WHAT YOU NEED TO DO:
Could you reproduce all of the records exactly?

[Stored items from a collection]

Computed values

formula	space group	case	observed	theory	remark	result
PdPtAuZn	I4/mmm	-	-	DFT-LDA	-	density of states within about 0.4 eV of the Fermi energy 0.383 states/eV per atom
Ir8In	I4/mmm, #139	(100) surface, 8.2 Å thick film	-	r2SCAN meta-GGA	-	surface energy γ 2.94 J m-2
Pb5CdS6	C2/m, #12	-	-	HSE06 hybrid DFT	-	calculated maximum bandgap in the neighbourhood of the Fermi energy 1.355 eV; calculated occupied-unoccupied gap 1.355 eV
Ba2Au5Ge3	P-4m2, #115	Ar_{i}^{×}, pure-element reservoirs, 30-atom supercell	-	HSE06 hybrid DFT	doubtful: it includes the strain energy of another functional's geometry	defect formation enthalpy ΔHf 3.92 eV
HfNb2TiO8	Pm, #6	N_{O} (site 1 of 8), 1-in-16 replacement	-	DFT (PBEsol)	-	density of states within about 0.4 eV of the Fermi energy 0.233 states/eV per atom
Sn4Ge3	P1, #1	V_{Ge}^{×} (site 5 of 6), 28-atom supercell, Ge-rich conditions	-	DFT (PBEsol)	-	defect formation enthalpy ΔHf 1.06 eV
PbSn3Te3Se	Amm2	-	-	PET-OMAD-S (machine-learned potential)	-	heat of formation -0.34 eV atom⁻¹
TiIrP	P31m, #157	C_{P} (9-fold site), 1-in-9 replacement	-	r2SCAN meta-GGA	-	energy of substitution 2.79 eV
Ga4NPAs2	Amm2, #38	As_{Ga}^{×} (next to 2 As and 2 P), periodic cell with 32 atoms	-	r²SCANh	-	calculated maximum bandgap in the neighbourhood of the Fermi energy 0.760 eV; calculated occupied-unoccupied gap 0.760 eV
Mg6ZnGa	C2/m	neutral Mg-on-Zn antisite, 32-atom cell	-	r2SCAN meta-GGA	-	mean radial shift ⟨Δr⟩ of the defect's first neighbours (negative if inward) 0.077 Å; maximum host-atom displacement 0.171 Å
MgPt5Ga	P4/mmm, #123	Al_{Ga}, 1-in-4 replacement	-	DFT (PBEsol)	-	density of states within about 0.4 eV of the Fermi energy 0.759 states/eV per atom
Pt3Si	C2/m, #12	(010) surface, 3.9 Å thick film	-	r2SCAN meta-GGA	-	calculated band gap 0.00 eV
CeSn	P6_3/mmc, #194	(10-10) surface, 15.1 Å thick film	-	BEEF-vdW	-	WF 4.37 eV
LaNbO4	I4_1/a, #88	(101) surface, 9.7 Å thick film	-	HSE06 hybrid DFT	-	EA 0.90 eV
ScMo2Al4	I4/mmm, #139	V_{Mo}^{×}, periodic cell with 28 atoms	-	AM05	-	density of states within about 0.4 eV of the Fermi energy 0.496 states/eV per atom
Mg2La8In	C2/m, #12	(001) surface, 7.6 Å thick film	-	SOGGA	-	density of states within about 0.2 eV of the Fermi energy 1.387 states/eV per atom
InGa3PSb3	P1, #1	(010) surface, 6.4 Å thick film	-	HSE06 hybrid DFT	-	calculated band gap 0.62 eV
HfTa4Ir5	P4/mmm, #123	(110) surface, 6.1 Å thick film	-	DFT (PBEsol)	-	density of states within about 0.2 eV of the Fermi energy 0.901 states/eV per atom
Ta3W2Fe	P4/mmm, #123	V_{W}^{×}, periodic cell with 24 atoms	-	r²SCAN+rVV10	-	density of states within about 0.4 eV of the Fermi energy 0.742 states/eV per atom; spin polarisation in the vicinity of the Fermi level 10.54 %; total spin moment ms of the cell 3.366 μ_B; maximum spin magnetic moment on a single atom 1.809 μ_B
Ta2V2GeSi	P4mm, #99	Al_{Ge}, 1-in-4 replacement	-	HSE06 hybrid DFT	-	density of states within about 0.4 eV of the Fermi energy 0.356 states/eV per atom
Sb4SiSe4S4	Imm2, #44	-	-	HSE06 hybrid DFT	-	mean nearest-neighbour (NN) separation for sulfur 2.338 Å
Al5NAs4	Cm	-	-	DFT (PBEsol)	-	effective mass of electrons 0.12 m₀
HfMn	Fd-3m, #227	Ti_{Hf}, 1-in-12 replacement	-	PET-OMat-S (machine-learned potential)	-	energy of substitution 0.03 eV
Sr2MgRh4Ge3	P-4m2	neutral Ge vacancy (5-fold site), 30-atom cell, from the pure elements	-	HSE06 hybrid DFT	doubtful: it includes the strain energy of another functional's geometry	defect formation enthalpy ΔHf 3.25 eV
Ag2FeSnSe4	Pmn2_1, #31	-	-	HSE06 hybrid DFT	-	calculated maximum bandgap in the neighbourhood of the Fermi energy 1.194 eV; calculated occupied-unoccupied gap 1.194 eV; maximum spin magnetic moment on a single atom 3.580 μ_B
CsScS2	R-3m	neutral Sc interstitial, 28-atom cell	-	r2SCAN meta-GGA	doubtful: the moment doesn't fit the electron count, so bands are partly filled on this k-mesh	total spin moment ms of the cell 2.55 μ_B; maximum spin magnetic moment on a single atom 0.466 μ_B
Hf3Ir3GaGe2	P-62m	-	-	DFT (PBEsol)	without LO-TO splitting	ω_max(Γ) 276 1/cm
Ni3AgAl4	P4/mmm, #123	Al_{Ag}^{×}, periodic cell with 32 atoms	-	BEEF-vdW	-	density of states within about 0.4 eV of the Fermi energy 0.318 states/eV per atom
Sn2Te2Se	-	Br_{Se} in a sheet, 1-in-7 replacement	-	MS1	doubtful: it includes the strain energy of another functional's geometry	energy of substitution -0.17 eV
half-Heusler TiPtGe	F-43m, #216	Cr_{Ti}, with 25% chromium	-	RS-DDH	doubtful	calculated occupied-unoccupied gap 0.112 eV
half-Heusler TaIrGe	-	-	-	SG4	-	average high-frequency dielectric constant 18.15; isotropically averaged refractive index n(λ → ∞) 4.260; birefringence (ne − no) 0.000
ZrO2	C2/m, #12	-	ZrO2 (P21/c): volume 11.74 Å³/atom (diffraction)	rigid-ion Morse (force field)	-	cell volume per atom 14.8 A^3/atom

ANSWER SECTION:
Computed values

formula	space group	case	observed	theory	remark	result
PdPtAuZn	I4/mmm	-	-	DFT-LDA	-	density of states within about 0.4 eV of the Fermi energy 0.383 states/eV per atom
Ir8In	I4/mmm, #139	(100) surface, 8.2 Å thick film	-	r2SCAN meta-GGA	-	surface energy γ 2.94 J m-2
Pb5CdS6	C2/m, #12	-	-	HSE06 hybrid DFT	-	calculated maximum bandgap in the neighbourhood of the Fermi energy 1.355 eV; calculated occupied-unoccupied gap 1.355 eV
Ba2Au5Ge3	P-4m2, #115	Ar_{i}^{×}, pure-element reservoirs, 30-atom supercell	-	HSE06 hybrid DFT	doubtful: it includes the strain energy of another functional's geometry	defect formation enthalpy ΔHf 3.92 eV
HfNb2TiO8	Pm, #6	N_{O} (site 1 of 8), 1-in-16 replacement	-	DFT (PBEsol)	-	density of states within about 0.4 eV of the Fermi energy 0.233 states/eV per atom
Sn4Ge3	P1, #1	V_{Ge}^{×} (site 5 of 6), 28-atom supercell, Ge-rich conditions	-	DFT (PBEsol)	-	defect formation enthalpy ΔHf 1.06 eV
PbSn3Te3Se	Amm2	-	-	PET-OMAD-S (machine-learned potential)	-	heat of formation -0.34 eV atom⁻¹
TiIrP	P31m, #157	C_{P} (9-fold site), 1-in-9 replacement	-	r2SCAN meta-GGA	-	energy of substitution 2.79 eV
Ga4NPAs2	Amm2, #38	As_{Ga}^{×} (next to 2 As and 2 P), periodic cell with 32 atoms	-	r²SCANh	-	calculated maximum bandgap in the neighbourhood of the Fermi energy 0.760 eV; calculated occupied-unoccupied gap 0.760 eV
Mg6ZnGa	C2/m	neutral Mg-on-Zn antisite, 32-atom cell	-	r2SCAN meta-GGA	-	mean radial shift ⟨Δr⟩ of the defect's first neighbours (negative if inward) 0.077 Å; maximum host-atom displacement 0.171 Å
MgPt5Ga	P4/mmm, #123	Al_{Ga}, 1-in-4 replacement	-	DFT (PBEsol)	-	density of states within about 0.4 eV of the Fermi energy 0.759 states/eV per atom
Pt3Si	C2/m, #12	(010) surface, 3.9 Å thick film	-	r2SCAN meta-GGA	-	calculated band gap 0.00 eV
CeSn	P6_3/mmc, #194	(10-10) surface, 15.1 Å thick film	-	BEEF-vdW	-	WF 4.37 eV
LaNbO4	I4_1/a, #88	(101) surface, 9.7 Å thick film	-	HSE06 hybrid DFT	-	EA 0.90 eV
ScMo2Al4	I4/mmm, #139	V_{Mo}^{×}, periodic cell with 28 atoms	-	AM05	-	density of states within about 0.4 eV of the Fermi energy 0.496 states/eV per atom
Mg2La8In	C2/m, #12	(001) surface, 7.6 Å thick film	-	SOGGA	-	density of states within about 0.2 eV of the Fermi energy 1.387 states/eV per atom
InGa3PSb3	P1, #1	(010) surface, 6.4 Å thick film	-	HSE06 hybrid DFT	-	calculated band gap 0.62 eV
HfTa4Ir5	P4/mmm, #123	(110) surface, 6.1 Å thick film	-	DFT (PBEsol)	-	density of states within about 0.2 eV of the Fermi energy 0.901 states/eV per atom
Ta3W2Fe	P4/mmm, #123	V_{W}^{×}, periodic cell with 24 atoms	-	r²SCAN+rVV10	-	density of states within about 0.4 eV of the Fermi energy 0.742 states/eV per atom; spin polarisation in the vicinity of the Fermi level 10.54 %; total spin moment ms of the cell 3.366 μ_B; maximum spin magnetic moment on a single atom 1.809 μ_B
Ta2V2GeSi	P4mm, #99	Al_{Ge}, 1-in-4 replacement	-	HSE06 hybrid DFT	-	density of states within about 0.4 eV of the Fermi energy 0.356 states/eV per atom
Sb4SiSe4S4	Imm2, #44	-	-	HSE06 hybrid DFT	-	mean nearest-neighbour (NN) separation for sulfur 2.338 Å
Al5NAs4	Cm	-	-	DFT (PBEsol)	-	effective mass of electrons 0.12 m₀
HfMn	Fd-3m, #227	Ti_{Hf}, 1-in-12 replacement	-	PET-OMat-S (machine-learned potential)	-	energy of substitution 0.03 eV
Sr2MgRh4Ge3	P-4m2	neutral Ge vacancy (5-fold site), 30-atom cell, from the pure elements	-	HSE06 hybrid DFT	doubtful: it includes the strain energy of another functional's geometry	defect formation enthalpy ΔHf 3.25 eV
Ag2FeSnSe4	Pmn2_1, #31	-	-	HSE06 hybrid DFT	-	calculated maximum bandgap in the neighbourhood of the Fermi energy 1.194 eV; calculated occupied-unoccupied gap 1.194 eV; maximum spin magnetic moment on a single atom 3.580 μ_B
CsScS2	R-3m	neutral Sc interstitial, 28-atom cell	-	r2SCAN meta-GGA	doubtful: the moment doesn't fit the electron count, so bands are partly filled on this k-mesh	total spin moment ms of the cell 2.55 μ_B; maximum spin magnetic moment on a single atom 0.466 μ_B
Hf3Ir3GaGe2	P-62m	-	-	DFT (PBEsol)	without LO-TO splitting	ω_max(Γ) 276 1/cm
Ni3AgAl4	P4/mmm, #123	Al_{Ag}^{×}, periodic cell with 32 atoms	-	BEEF-vdW	-	density of states within about 0.4 eV of the Fermi energy 0.318 states/eV per atom
Sn2Te2Se	-	Br_{Se} in a sheet, 1-in-7 replacement	-	MS1	doubtful: it includes the strain energy of another functional's geometry	energy of substitution -0.17 eV
half-Heusler TiPtGe	F-43m, #216	Cr_{Ti}, with 25% chromium	-	RS-DDH	doubtful	calculated occupied-unoccupied gap 0.112 eV
half-Heusler TaIrGe	-	-	-	SG4	-	average high-frequency dielectric constant 18.15; isotropically averaged refractive index n(λ → ∞) 4.260; birefringence (ne − no) 0.000
ZrO2	C2/m, #12	-	ZrO2 (P21/c): volume 11.74 Å³/atom (diffraction)	rigid-ion Morse (force field)	-	cell volume per atom 14.8 A^3/atom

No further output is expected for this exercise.